A threatening flaw in email encryption was revealed Monday in a report from European researchers. If some sources are to be believed, it could spell the end of email as a secure channel.  

The new vulnerability is called EFAIL. It exposes the plaintext of encrypted emails for users of OpenPGP (Pretty Good Privacy) and S/MIME (Secure/Multipurpose Internet Mail Extensions, the two most prominent standards for end-to-end encryption of email, according to the report from the Electronic Frontier Foundation (EFF).
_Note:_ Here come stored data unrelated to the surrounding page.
{"formula": "TaP (103)/XeF4 (100) stack", "xc": "ML-r2SCAN+rVV10 with HSE06 band edges", "remark": "this method failed a lab check", "n-type barrier height [eV]": 1.60}
{"formula": "Ni4Ti2HfAs4", "sg": "Pm, no. 6", "xc": "ML-r2SCAN", "rigidity modulus [GPa]": 73}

Estimates, from a fitted model

For each compound: ML-estimated static dielectric constant; ML-estimated band gap energy [electronvolts]; ML-estimated Debye temperature Θ_D [K]; ML-estimated formation enthalpy [eV per atom]; ML-estimated thermal conductivity k [W/(cm K)]
strontium tantalum zinc oxide (Sr3Ta2ZnO9) is 32.2, 4.47, 364, -3.14, 0.0232
PbTi0.2Hf0.8O3 is 115, 3.68, 316, -2.69, 0.0141
TaGeBO6 is 16.1, 4.41, 528, -2.58, 0.061
SmTa0.95TiV0.05O6 is 40.2, 3.46, 453, -3.40, 0.0207
Zn2FeClO3 is 10.3, 2.23, 358, -1.65, 0.0420
Ce3CuB2As3O16 is 9.9, 3.41, 420, -2.55, 0.0290
FeH3 (iron trihydride) is 18.6, 2.78, 734, 0.08, 0.173
Ba2Cu(ClO)2 is 9.5, 2.08, 263, -2.42, 0.0255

Si2AsPCl2 [#12] | ML-DFT (r2SCAN) (remark: without LO-TO splitting) | highest optical phonon frequency at Γ: 588 1/cm
In2GaAlO6 [#33] | ML-DFT (r2SCAN) (remark: without LO-TO splitting) | highest optical phonon frequency at Γ: 784 1/cm
CsDyZnS3 [#63] | ML-r2SCAN+rVV10 (remark: without LO-TO splitting) | highest optical phonon frequency at Γ: 338 1/cm
AuScTe3 [#10] | ML-DFT (r2SCAN) (remark: without LO-TO splitting) | highest optical phonon frequency at Γ: 225 1/cm
ErGa3(BO3)4 [#155] | ML-DFT (r2SCAN) (remark: without LO-TO splitting) | highest optical phonon frequency at Γ: 1331 1/cm
Mg15O16 [P1] | ML-r2SCAN+U (remark: without LO-TO splitting) | highest optical phonon frequency at Γ: 674 1/cm
Na2SnF6 [#136] | ML-DFT (r2SCAN) (remark: without LO-TO splitting) | highest optical phonon frequency at Γ: 590 1/cm
Sm3Ho3Sb8Au3O3 [I-43d] | ML-DFT (r2SCAN) (remark: without LO-TO splitting) | highest optical phonon frequency at Γ: 368 1/cm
Properties predicted by machine learning for known or invented materials (not calculations).

crystal & symmetry & functional & result \\
\hline
BaSr$_{2}$(O$_{2}$)$_{3}$ & P$\bar{1}$ & ML-DFT-r2SCAN & hole mass 3.6 m0 \\
Rb$_{2}$MgAsH & P2$_{1}$/m & ML-DFT-r2SCAN & hole mass 2.47 m0 \\
SiPSe & P2$_{1}$/c & ML-r2SCAN+rVV10 & hole mass 1.24 m0 \\
TlBa2SmCu2O7 & P4/mmm & ML-DFT-r2SCAN & hole mass 0.49 m0 \\
N$_{30}$H$_{34}$ & P$\bar{1}$ & ML-r2SCAN+rVV10 & hole mass 12.7 m0 \\
EuTiSi$_{6}$SbO$_{14}$ & P312 & ML-DFT-r2SCAN & hole mass 17.5 m0 \\
Ca3HfPb2O9 & P-3m1 & ML-DFT-r2SCAN & hole mass 1.83 m0 \\
Hg7P6Br4 & P21/c & ML-DFT-r2SCAN & hole mass 1.14 m0 \\
Li$_{3}$GdI$_{3}$Br$_{3}$ & R3 & ML-r2SCAN+rVV10, without spin-orbit coupling, averaged at 300 K, over all directions & avg. m$_{h}$* 1.51 m0 \\
Cs2NaAmBr6 & Fm-3m & ML-r2SCAN+rVV10, without spin-orbit coupling, averaged at 300 K, over all directions & avg. m$_{h}$* 4.7 m0 \\
Mn$_{3}$TlZn$_{3}$Se$_{6}$ClO$_{22}$ & Cc & ML-r2SCAN+U & hole mass 16.0 m0 \\
GeSb2PdPbCl2O6 & P21 & ML-DFT-r2SCAN & hole mass 3.3 m0 \\
Bi$_{2}$TeSI$_{2}$ & Pm & ML-r2SCAN+rVV10 & hole mass 1.32 m0 \\
CrSnGeBiSe$_{5}$ & P2$_{1}$/c & ML-r2SCAN+rVV10 & hole mass 0.56 m0 \\
LaSnF$_{7}$ & P2$_{1}$ & ML-DFT-r2SCAN & hole mass 21.1 m0 \\
Y$_{3}$MnCd$_{2}$O$_{9}$ & P$\bar{1}$ & ML-DFT-r2SCAN & hole mass 5.0 m0 \\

A fitted model's guesses for possibly hypothetical materials:

Formula & Space group & Theory & Result \\
\hline
Ag-In-Zn compound Ag$_{4}$InZn$_{2}$ & P3m1 & ML-r²SCAN & solar absorptance of an opaque sample 20.6 % \\
Ir-In-Sn compound Ir$_{3}$In$_{2}$Sn$_{2}$ & C2/m & ML-r²SCAN & electronic DOS g(E$_{F}$) 0.495 per eV per atom \\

Estimates, from a fitted model

For each compound: ML-estimated average volume per atom [Å³]; ML-estimated formation enthalpy [eV/atom]
Zn2TeCl2S3, 25, -0.74
Ge$_{0.995}$Ti$_{0.005}$S, 21, -0.37
PbW$_{0.8}$S$_{0.2}$O$_4$, 14.9, -1.9
Cs2Hg2PtCl8, 30, -1.2
RbSe15, 29, -0.11
Ba$_5$Nb$_2$I$_2$O$_9$, 21, -3.0
K$_2$MgH$_{12}$W$_2$O$_{14}$, 11.3, -1.6
TeC$_2$N$_2$, 21, 0.64
K$_2$Zn$_3$S$_4$O$_{12}$, 15.6, -1.7
NaO$_7$SrVY$_2$, 13.9, -3.2
MnSnBr$_3$C$_5$O$_5$ (P2$_1$/c, No. 14), 22, -0.8
NaZn$_4$P$_3$, 18.9, -0.39
Na$_3$NbSe$_4$, 26, -1.1
Li$_{15}$Sn$_4$, 17.8, -0.42
EuSn$_2$S$_4$, 24, -1.1
Mn$_2$GeTe$_4$, 28, -0.36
# Surrogate-model predictions for possibly hypothetical materials (not calculations)

When V (100)/BiOBr monolayer is calculated with ML-r2SCAN+rVV10 with HSE06 band edges (remark: this method failed a lab check), the n-type Schottky barrier height is -0.67 eV.
We ran ML-r2SCAN+rVV10 with HSE06 band edges on NiTe₂/HfSe₂ monolayer (remark: this method failed a lab check) and found that its n-type Schottky barrier height is 0.25 eV.
When monolayer ZrS3 on Ti2CCl2 is calculated with ML-r2SCAN+rVV10 with HSE06 band edges (remark: this method failed a lab check), the n-type Schottky barrier height is 0.23 eV.
We ran ML-r2SCAN+rVV10 with HSE06 band edges on ZrN (100)/MoSe₂ monolayer (remark: this method failed a lab check) and found that its n-type Schottky barrier height is 0.33 eV.
When monolayer Bi2Te3 on Sn(101) is calculated with ML-r2SCAN+rVV10 with HSE06 band edges (remark: this method failed a lab check), the n-type Schottky barrier height is -0.65 eV.
We ran ML-r2SCAN+rVV10 with HSE06 band edges on graphite/BiOI monolayer (remark: this method failed a lab check) and found that its n-type Schottky barrier height is -0.15 eV.
When monolayer GeS on In(101) is calculated with ML-r2SCAN+rVV10 with HSE06 band edges (remark: this method failed a lab check), the n-type Schottky barrier height is 0.81 eV.
We ran ML-r2SCAN+rVV10 with HSE06 band edges on monolayer SnSe2 on Pt(111) (remark: this method failed a lab check) and found that its n-type Schottky barrier height is 0.11 eV.
When monolayer Bi2Te3 on Ru(0001) is calculated with ML-r2SCAN+rVV10 with HSE06 band edges (remark: this method failed a lab check), the n-type Schottky barrier height is -0.72 eV.
We ran ML-r2SCAN+rVV10 with HSE06 band edges on NbS₂/WSe₂ monolayer (remark: this method failed a lab check) and found that its n-type Schottky barrier height is 1.92 eV.
When NiSi₂ (111)/PtTe₂ monolayer is calculated with ML-r2SCAN+rVV10 with HSE06 band edges (remark: this method failed a lab check), the n-type Schottky barrier height is 0.81 eV.
When TaC (100)/PbI₂ monolayer is calculated with ML-r2SCAN+rVV10 with HSE06 band edges (remark: this method failed a lab check), the n-type Schottky barrier height is -0.49 eV.
When Ir (110)/MoSi₂N₄ monolayer is calculated with ML-r2SCAN+rVV10 with HSE06 band edges (remark: this method failed a lab check), the n-type Schottky barrier height is 0.28 eV.
We ran ML-r2SCAN+rVV10 with HSE06 band edges on monolayer PtSe2 on RuAl(110) (remark: this method failed a lab check) and found that its n-type Schottky barrier height is 1.11 eV.
When Fe (110)/ZrS₃ monolayer is calculated with ML-r2SCAN+rVV10 with HSE06 band edges (remark: this method failed a lab check), the n-type Schottky barrier height is 0.09 eV.
When VTe₂/TiS₃ monolayer is calculated with ML-r2SCAN+rVV10 with HSE06 band edges (remark: this method failed a lab check), the n-type Schottky barrier height is 0.36 eV.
TiPd4Ge (titanium palladium germanide) (space group C2/m, No. 12) | ML-r²SCAN | r.m.s. Fermi speed: 4.40 ×10⁵ m/s
La2Pd4Zn3In intermetallic (space group P-4m2, No. 115) | ML-r²SCAN | r.m.s. Fermi speed: 5.09 ×10⁵ m/s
* a-Al₂O₃ with a crystalline Zr₃AlC₄ metal gate: ML-DFT-r2SCAN (remark: a learned potential made the glass; this method failed a lab check) EWF 3.54 eV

TbOs4P4.8B7.2 is associated with an ML-estimated bulk modulus K of 276 GPa.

The findings are based on models, so it is unclear whether harm has actually occurred. But the authors state that they have “disclosed the vulnerabilities to all affected email vendors, and to national CERTs and our findings were confirmed by these bodies.”
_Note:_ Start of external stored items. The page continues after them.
LaNi3 on Ga2AsSb(001) by ML-r2SCAN with HSE06 band edges (remark: this method failed a lab check) => Schottky barrier to the conduction band -0.19 eV
YGe on top of InP (110) by ML-r2SCAN with HSE06 band edges (remark: this method failed a lab check) => Schottky barrier to the conduction band 0.17 eV
TiSi2 on top of O-terminated diamond (001) by ML-r2SCAN with HSE06 band edges (remark: this method failed a lab check) => Schottky barrier to the conduction band 3.09 eV
Ca3Au on InP(110) by ML-r2SCAN with HSE06 band edges (remark: this method failed a lab check) => Schottky barrier to the conduction band 0.09 eV
TiTe on top of Si (110) by ML-r2SCAN with HSE06 band edges (remark: this method failed a lab check) => Schottky barrier to the conduction band 0.37 eV
Mg5Ga2 on top of GaAs (001) by ML-r2SCAN with HSE06 band edges (remark: this method failed a lab check) => Schottky barrier to the conduction band 0.51 eV
Pd5B2 on top of AlN (0001) by ML-r2SCAN with HSE06 band edges (remark: this method failed a lab check) => Schottky barrier to the conduction band 2.86 eV
HfZn2 on top of H-terminated diamond (110) by ML-r2SCAN with HSE06 band edges (remark: this method failed a lab check) => Schottky barrier to the conduction band 4.91 eV
HfH2 on top of AlGaN2 (0001) by ML-r2SCAN with HSE06 band edges (remark: this method failed a lab check) => Schottky barrier to the conduction band 1.18 eV
TiPdGe on β-Ga2O3(001) by ML-r2SCAN with HSE06 band edges (remark: this method failed a lab check) => Schottky barrier to the conduction band 0.06 eV
Ni3B on top of CdSe (000-1) by ML-r2SCAN with HSE06 band edges (remark: this method failed a lab check) => Schottky barrier to the conduction band 0.12 eV
MgIr2 on top of Si (001) by ML-r2SCAN with HSE06 band edges (remark: this method failed a lab check) => Schottky barrier to the conduction band 0.58 eV
Pt3Si on top of ZnTe (001) by ML-r2SCAN with HSE06 band edges (remark: this method failed a lab check) => Schottky barrier to the conduction band 1.31 eV
NbGa3 on GaN(10-10) by ML-r2SCAN with HSE06 band edges (remark: this method failed a lab check) => Schottky barrier to the conduction band 0.80 eV
Zr5Pb3 on top of AlN (10-10) by ML-r2SCAN with HSE06 band edges (remark: this method failed a lab check) => Schottky barrier to the conduction band 2.36 eV
NbRh on top of CdSe (0001) by ML-r2SCAN with HSE06 band edges (remark: this method failed a lab check) => Schottky barrier to the conduction band -0.34 eV
ZrB2 on top of β-Ga2O3 (010) by ML-r2SCAN with HSE06 band edges (remark: this method failed a lab check) => Schottky barrier to the conduction band 0.35 eV
PdH on top of InGaP2 (001) by ML-r2SCAN with HSE06 band edges (remark: this method failed a lab check) => Schottky barrier to the conduction band 0.88 eV
TaPt3 on Si(111), with segregated W by ML-r2SCAN with HSE06 band edges (remark: this method failed a lab check) => Schottky barrier to the conduction band 0.68 eV
V3Ir on top of CdSe (0001) by ML-r2SCAN with HSE06 band edges (remark: this method failed a lab check) => Schottky barrier to the conduction band -0.45 eV
YSi on top of Ge (111) by ML-r2SCAN with HSE06 band edges (remark: this method failed a lab check) => Schottky barrier to the conduction band 0.47 eV
Pd3P on top of c-BN (001) by ML-r2SCAN with HSE06 band edges (remark: this method failed a lab check) => Schottky barrier to the conduction band 3.39 eV
TiCu on top of diamond (110) by ML-r2SCAN with HSE06 band edges (remark: this method failed a lab check) => Schottky barrier to the conduction band 4.34 eV
YZn12 on top of InGaAs2 (001) by ML-r2SCAN with HSE06 band edges (remark: this method failed a lab check) => Schottky barrier to the conduction band -0.19 eV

They continue that in their model, the attacker is able to collect end-to-end encrypted emails, either through a man-in-the-middle attack on the network, by accessing a SMTP server, by accessing the IMAP account on the server, or by some other means. "He may store these emails for some time before he starts his attack.”

This is possible because of a basic flaw of end-to-end encryption, they add.   
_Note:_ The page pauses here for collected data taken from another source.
# Predictions of a model fitted to DFT

monoclinic CoF6H2K4Ti3 [P2/m]; ML-r2SCAN meta-GGA; Q_LSP (−ε′/ε″) at 633 nm 0.03
trigonal ordered In0.5Ga0.5Sb2 [P3m1]; ML-r²SCAN+rVV10; Q_LSP (−ε′/ε″) at 633 nm 0.17
tetragonal AlCo3 [P4/mmm]; ML-r2SCAN meta-GGA; Q_LSP (−ε′/ε″) at 633 nm 0.35
tetragonal Cu6NiRh [P4/mmm]; ML-r2SCAN meta-GGA; Q_LSP (−ε′/ε″) at 633 nm 0.49
La2Rh5B4 [C2/m]; ML-r2SCAN meta-GGA; Q_LSP (−ε′/ε″) at 633 nm 0.02
tetragonal CaIn5Ir [P4/mmm]; ML-r2SCAN meta-GGA; Q_LSP (−ε′/ε″) at 633 nm 0.34
tetragonal Au9Pt4 [I4/m]; ML-r2SCAN meta-GGA; Q_LSP (−ε′/ε″) at 633 nm 0.52
orthorhombic IrNiO3 [Pnma]; ML-r2SCAN meta-GGA; Q_LSP (−ε′/ε″) at 633 nm 0.02
Cu4AuAl [Cmmm]; ML-r2SCAN meta-GGA; Q_LSP (−ε′/ε″) at 633 nm 2.76
hexagonal Au7PdSr2 [P-6]; ML-r2SCAN meta-GGA; Q_LSP (−ε′/ε″) at 633 nm 0.34
tetragonal Be8C10Mn3Mo3 [I4/mmm]; ML-r2SCAN meta-GGA; Q_LSP (−ε′/ε″) at 633 nm 0.02
Cu5GaAl2 [Amm2]; ML-r2SCAN meta-GGA; Q_LSP (−ε′/ε″) at 633 nm 0.16
monoclinic Ba3Mg4Ni2 [C2/m]; ML-r2SCAN meta-GGA; Q_LSP (−ε′/ε″) at 633 nm 0.38
SrGa3Si3Pt [P4/mmm]; ML-r2SCAN meta-GGA; Q_LSP (−ε′/ε″) at 633 nm 0.08
AuCoAl11 [C2/m]; ML-r2SCAN meta-GGA; Q_LSP (−ε′/ε″) at 633 nm 0.61
orthorhombic Ca3PdPt2 [Cmmm]; ML-r2SCAN meta-GGA; Q_LSP (−ε′/ε″) at 633 nm 1.18
orthorhombic Al4Au4InMn [Pmc2_1]; ML-r2SCAN meta-GGA; Q_LSP (−ε′/ε″) at 633 nm 0.27
SrMg5Pt2 [Immm]; ML-r²SCAN+rVV10; Q_LSP (−ε′/ε″) at 633 nm 1.19
Ca2YGa3Ag12 [P-1]; ML-r2SCAN meta-GGA; Q_LSP (−ε′/ε″) at 633 nm 1.12
tetragonal As2CaPdRh [I-4m2]; ML-r2SCAN meta-GGA; Q_LSP (−ε′/ε″) at 633 nm 0.15
tetragonal Ag3GaPd4 [I4/mmm]; ML-r2SCAN meta-GGA; Q_LSP (−ε′/ε″) at 633 nm 0.45
Al7Zn8GaPd16 [P4/mmm]; ML-r2SCAN meta-GGA; Q_LSP (−ε′/ε″) at 633 nm 1.96
monoclinic Bi5Ir4Mg [C2/m]; ML-r2SCAN meta-GGA; Q_LSP (−ε′/ε″) at 633 nm 0.09
rhombohedral Cu4MgSn2Sr [R-3m]; ML-r2SCAN meta-GGA; Q_LSP (−ε′/ε″) at 633 nm 0.18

“While transport security between mail servers is useful against some attacker scenarios, it does not offer reliable security guarantees regarding confidentiality and authenticity of emails,” the researchers state.

It is, for example, not enough to deter attacks by “nation state actors, large-scale breaches of email servers, revealing millions of email messages, or attackers compromising email accounts,” they explain. 

In this scenario, attackers send a “changed encrypted email” to the victim. And that person’s email client decrypts the email and loads external content, “thus exfiltrating the plaintext to the attacker.”

The researchers used CBC/CFB gadgets “to enject malicious plaintext snippets into encrypted emails that abuse existing and standard conforming backchannels, for example, in in HTML, CSS, or x509 functionality, to exfiltrate the full plaintext after decryption.”

They add that EFAIL “abuses active content of HTML emails, for example externally loaded images or styles, to exfiltrate plaintext through requested URLs.”

One of the researchers, Sebastian Schinzel, told Süddeutsche Zeitung that “email is no longer a secure communication medium,” according to Gizmodo. It remains to be seen if this is overhype.  

Meanwhile, the report suggests several strategies for preventing EFAIL attacks:

Short Term

No decryption in email client

Disable HTML rendering

Medium Term

Patching

Long Term

Update OpenPGP and S/MIME standards

The report was authored by Damian Poddebniak, Christian Dresen, Jens Müller, Fabian Ising, Sebastian Schinzel, Simon Friedberger, Juraj Somorovsky and Jörg Schwenk.